China Harbour Engineering begins work on US$4 billion Bogota metro
Colombia's biggest infrastructure project delayed for one year by audit of bidding process
18 Nov 2020 | Michael Marray

A consortium led by China Harbour Engineering Company (CHEC),  a subsidiary of China Communications Construction Company, has begun work on the first metro line in Bogota.

The project was tendered under a design‐finance‐build‐operate‐maintain‐transfer (DFBOMT) model, and was awarded to APCA Transmimetro Consortium in Ocober 2019, following an international tender process. However, the work was held up for one year by an audit of the bidding process.

Colombian President Ivan Duque on October 20 took part in a signing ceremony for the project to proceed, and earthwork has since begun along the route in Bogota.

Bogota Metro Line 1 is the biggest infrastrucure project ever undertaken in Colombia, with a total construction cost of around US$4 billion. The line is expected to come into service in 2028.

Publicly owned Empresa Metro de Bogota is responsible for the implementation of the project. It awarded the concession to a consortium comprising of CHEC (85%) and Xian Rail Transportation Group Company (15%). Subcontractors include Brazil-based CRRC Changchun Do Brasil Railway Equipamentos e Servicos and Bombardier Transportation Espana.

Despite the role of CHEC, China is not involved in the financing of the project. The Colombian government is providing around 70% of the funding.

The International Bank for Reconstruction and Development, which is administered by the World Bank, has signed up to provide a US$600 million debt package. The European Investment Bank (EIB) and the Inter-American Development Bank (IDB) are lending US$480 million and US$600 million respectively.

The three institutions signed the debt package in August 2018, with the loans to Emprea Metro de Bogota guaranteed by the Republic of Colombia. This was the first public sector project financed by the EIB in Colombia, granted under its Climate Action and Environment Facility (CAEF), with the aim of fostering climate change mitigation by promoting the use of public transport and helping to reduce pollutant emissions.

As is typical in large projects, there was also a construction guarantee put in place by CHEC, guaranteeing the contractor’s performance.

In June of this year Spanish bank BBVA signed an agreement with CHEC to provide a construction guarantee facility worth US$90 million. This was the first transaction with an Asian client that was certified as green by BBVA in compliance with its sustainable transactional banking framework.

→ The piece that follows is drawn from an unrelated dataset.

WSiC2 in P63mc; MACE-MPA-0 (machine-learned potential); formation energy per atom: 0.2 eV per atom
Zr2CS MAX phase, neutral C monovacancy (VC), 32-atom supercell, referenced to the pure elements; PET-OMAD-S (machine-learned potential); defect formation energy: 2.5 eV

In July Empresa Metro de Bogota sold 2.4 trillion pesos (US$652 million) of bonds on the Bolsa de Valores de Colombia as part of its finance package. The 23-year bonds are guaranteed by the government. They were given a domestic AAA (col) rating by Fitch, reflecting their sovereign guarantee.

The metro will run on raised track to avoid earthquake risk, spanning 24 kilometres through the so-called Caracas Corridor in the southwest of the capital, where public transport demand is highest. The project will include the construction of 15 stations and acquisition of 30 trains. The operating and maintenance agreement runs for 28 years.

CRRC Changchun Railway Vehicles and CHEC signed the purchase agreement for the trains on October 16 at the CHEC headquarters in Beijing. 

CRRC Changchun will supply 30 unmanned trains of the highest automation level (GOA4) for Metro Line 1 as an exclusive supplier. With this deal, the company will have signed up to export around 1,200 trains to customers in South America.